Apathy spells bleak future for Jaffna coconut

[TamilNet, Tuesday, 14 January 2003, 20:25 GMT]
More than hundred and fifty thousand coconut trees were destroyed in Jaffna due to military operations, officials of the state run Coconut Development Board (CDB) said Tuesday. However, only about 15 thousand saplings have been replanted so far, one year after the ceasefire agreement between Colombo and the Liberation Tigers, the officials said.

Environmentalists in the island’s north accuse the Sri Lanka army of cutting down thousands of coconut and Palmyra palms to build bunkers and to bulldoze paths off the main roads for military traffic.
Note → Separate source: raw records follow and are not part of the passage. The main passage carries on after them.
Task: estimate the rev-vdW-DF2//r2SCAN+rVV10 result for RuO4 adsorbed on NH2-terminated α-cristobalite SiO2(101) (4.9 NH2/nm²) (cell footprint 1.63 nm²) (remark: not checked against measurements; the slab has a lower form; the surface is metastable, as it has a lower form).
Answer: molecular adsorption energy (negative if bound) -0.34 eV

## MoCr$_3$Al$_2$C$_2$ (space group P3m1, #156)
SevenNet-l3i5 (machine-learned potential) results
formation enthalpy: -0.22 eV atom⁻¹

## In$_3$GaP$_3$As (space group Amm2, #38)
r²SCAN results
formation enthalpy: -0.37 eV atom⁻¹

## Ce$_2$Co$_2$SiGeH$_2$ (space group P4mm, #99)
r²SCAN results
formation enthalpy: -0.66 eV atom⁻¹

## Sn$_3$Mn$_3$Se$_2$Te$_4$ (space group P3m1, #156)
SevenNet-0 (machine-learned potential) results
remark: doubtful: it relaxed to a cell whose proportions differ from the given one's by over 8%
formation enthalpy: -0.20 eV atom⁻¹

## Ag$_3$Al$_5$ (space group Cm, #8)
HSE results
formation enthalpy: -0.03 eV atom⁻¹

## Y$_3$Pd$_3$CdPb$_2$ (space group Amm2, #38)
r²SCAN results
formation enthalpy: -0.80 eV atom⁻¹

## IrAg (space group Pm-3m, #221)
HSE results
formation enthalpy: 0.97 eV atom⁻¹

## WPt$_4$Ag$_3$ (space group I4/mmm, #139)
r²SCAN results
formation enthalpy: -0.02 eV atom⁻¹

## TaCo$_2$Al$_3$ (space group P4/mmm, #123)
SevenNet-0 (machine-learned potential) results
formation enthalpy: -0.53 eV atom⁻¹

## MnPd$_3$Ag$_4$ (space group Immm, #71), spins ferromagnetic
MS1 results
remark: doubtful: it includes the strain energy of another functional's geometry
formation enthalpy: -0.16 eV atom⁻¹

## lithium orthotellurate (space group R-3, #148)
DFT-LDA results
remark: doubtful: it includes the strain energy of another functional's geometry
formation enthalpy: -2.12 eV atom⁻¹

## SnZnSe$_2$ (space group P3m1, #156)
PET-MAD-S 1.6+D3(BJ) (machine-learned potential) results
formation enthalpy: -0.50 eV atom⁻¹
At the DFT (PBEsol) level, rhombohedral ordered MgSn0.5Ge0.5O3 (space group R3, no. 146) shows a mean electron effective mass of 0.31 electron masses. According to LAK, monoclinic La3AlO6 (space group Pm, no. 6) (remark: doubtful) has a mean electron effective mass of 0.88 electron masses. At the DFT (PBE) level, monoclinic Ba2LaNbO6 (space group C2/m, no. 12) (+2% biaxial strain parallel to (100)) shows a mean electron effective mass of 0.87 electron masses. At the DFT (PBEsol) level, anhydrite (calcium sulfate) (uniaxial strain ∥ [100]: +0.8%) shows a mean electron effective mass of 0.52 electron masses.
First-principles data

P4Se3 [Pnma], on the lattice of As4Se3 | DD-RSH-CAM | calculated min. direct gap 3.244 eV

{"compound": "Ca2Y3Se6", "space_group": "C2/m", "method": "r²SCAN+rVV10", "interband part of Im ε(ω) at a photon energy of 0.5 eV": 0.16, "interband part of Im ε(ω) at a photon energy of 0.75 eV": 0.05, "interband part of Im ε(ω) at a photon energy of 1 eV": 0.02, "interband part of Im ε(ω) at a photon energy of 1.25 eV": 0.02, "interband part of Im ε(ω) at a photon energy of 1.5 eV": 0.07, "interband part of Im ε(ω) at a photon energy of 2 eV": 0.20}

Many coconut plantations in the northern peninsula’s Thenmaradchi division were virtually razed to the ground in sustained barrages by the Sri Lanka army when it attempted unsuccessfully to recapture the region from the Liberation Tigers in April 2001.
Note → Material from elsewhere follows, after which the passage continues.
amorphous InGaZnO4 (cooled at 270 K/ps), O atom (bonded to 1 Ga and 2 Zn at 1.81 to 1.99 Å), defect-free, quenched sample 1; HSE06 on r²SCAN geometries (remark: such values missed their lab check; a learned potential made the glass); C_Q(¹⁷O): 5.14 MHz
amorphous indium gallium zinc oxide with an atomic ratio of In:Ga:Zn = 2:1:1, O atom (bonded to 1 In, 1 Ga and 2 Zn at 1.91 to 2.16 Å), no defects, quench #3; LAK on r²SCAN geometries (remark: such values missed their lab check; a learned potential made the glass); C_Q(¹⁷O): -2.87 MHz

The largest number of coconut trees was destroyed in 2000 in Eluthumadduval, Mirusuvil, Nunavil, Pallai, Chavakachcheri, Madduvil and Pachchilaipalli in the Thenmaradchi division, according to the officials.
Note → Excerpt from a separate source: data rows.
Computed values

## reduced-density amorphous InGaZnO4 (ρ = 5.53 g cm⁻³), O atom (neighbours In at 2.05 Å (which has 4 O), In at 2.21 Å (5 O), In at 2.22 Å (5 O); 3.24 Å from the defect) at an O vacancy (charge +1; the missing O was bonded to 1 In, 1 Ga and 1 Zn; nearest metals Ga at 1.9 Å, In at 2.1 Å, Zn at 2.7 Å, Zn at 2.8 Å and Zn at 3.4 Å)
HSE06 on r2SCAN geometries results
remark: a learned potential made the glass; it may ionize in a larger cell; this form is never the stable one in HSE06
l = 0 component of the spin population in the atom's PAW augmentation sphere: 0.005 electrons
p component of the local spin magnetization in the PAW sphere: 0.053 electrons

## amorphous Ga2O3, O atom (neighbours Ga at 1.85 Å (which has 4 O), Ga at 1.88 Å (5 O), Ga at 1.93 Å (3 O); 3.13 Å from the defect) at an O vacancy holding one H (charge 0; as H on metal; the missing O was bonded to 3 Ga; nearest metals Ga at 1.8 Å, Ga at 2.2 Å, Ga at 2.2 Å, Ga at 3.0 Å and Ga at 3.2 Å)
HSE06 on r2SCAN geometries results
remark: a learned potential made the glass; this form is never the stable one in HSE06
l = 0 component of the spin population in the atom's PAW augmentation sphere: 0.011 electrons
p component of the local spin magnetization in the PAW sphere: 0.062 electrons

## amorphous Ga-Zn-O with Ga:Zn = 1:1, H atom (neighbours Zn at 1.69 Å (which has 3 O), Zn at 1.69 Å (3 O); nearest O at 2.68 and 2.79 Å) at an O vacancy holding one H (charge 0; as H on metal; the missing O was bonded to 2 Ga and 2 Zn; nearest metals Zn at 1.9 Å, Zn at 2.0 Å, Ga at 2.4 Å, Ga at 2.4 Å and Zn at 3.1 Å)
DFT (r2SCAN) results
remark: a learned potential made the glass; this form is never the stable one in HSE06
l = 0 component of the spin population in the atom's PAW augmentation sphere: 0.003 electrons

## amorphous In-Ga-O with In:Ga = 1:1, O atom (neighbours Ga at 1.84 Å (which has 3 O), Ga at 1.88 Å (4 O), In at 2.10 Å (5 O); 3.09 Å from the defect) at an O vacancy (charge +1; the missing O was bonded to 3 Ga; nearest metals Ga at 1.8 Å, Ga at 2.5 Å, Ga at 2.7 Å, In at 3.0 Å and Ga at 3.3 Å)
HSE06 on r2SCAN geometries results
remark: a learned potential made the glass; it may ionize in a larger cell; this form is never the stable one in HSE06
l = 0 component of the spin population in the atom's PAW augmentation sphere: 0.010 electrons
p component of the local spin magnetization in the PAW sphere: 0.032 electrons

## amorphous In-Ga-O with In:Ga = 1:2, O atom (neighbours Ga at 1.82 Å (which has 3 O), Ga at 1.90 Å (6 O), In at 2.16 Å (6 O); 3.12 Å from the defect) at an O vacancy (charge +1; the missing O was bonded to 2 In and 2 Ga; nearest metals Ga at 1.7 Å, In at 2.0 Å, In at 2.4 Å, Ga at 2.5 Å and Ga at 3.4 Å)
HSE06 on r2SCAN geometries results
remark: a learned potential made the glass; this form is never the stable one in HSE06
l = 0 component of the spin population in the atom's PAW augmentation sphere: 0.003 electrons
p component of the local spin magnetization in the PAW sphere: 0.043 electrons

## amorphous phase of In-Ga-Zn-O with 2:3:1 cation stoichiometry, In atom (neighbours O at 2.11, 2.11, 2.13, 2.21, 2.24 and 2.39 Å; nearest metal Ga at 2.87 Å; 4.83 Å from the defect) at an O vacancy (charge +1; the missing O was bonded to 2 In and 2 Ga; nearest metals In at 2.0 Å, In at 2.4 Å, Ga at 2.4 Å, Ga at 2.7 Å and Zn at 3.1 Å)
LAK on r2SCAN geometries results
remark: a learned potential made the glass; it may ionize in a larger cell; this form is never the stable one in HSE06
l = 0 component of the spin population in the atom's PAW augmentation sphere: 0.003 electrons
p component of the local spin magnetization in the PAW sphere: 0.001 electrons
atomic d spin population ρ_d within the PAW radius: 0.000 electrons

Many plantations in this division remain out of bounds for they are still infested with mine fields and unexploded ordnance left behind by the Sri Lanka army.

As a consequence of this destruction, the price of coconut, a staple in Sri Lankan diets, is high in Jaffna.

Environmentalists say that the Sri Lanka army destroyed large plantations in the east for profit by sending the logs for sale in Sinhala areas. Builders in Sri Lanka value rafters made from the trunks of mature coconut palms.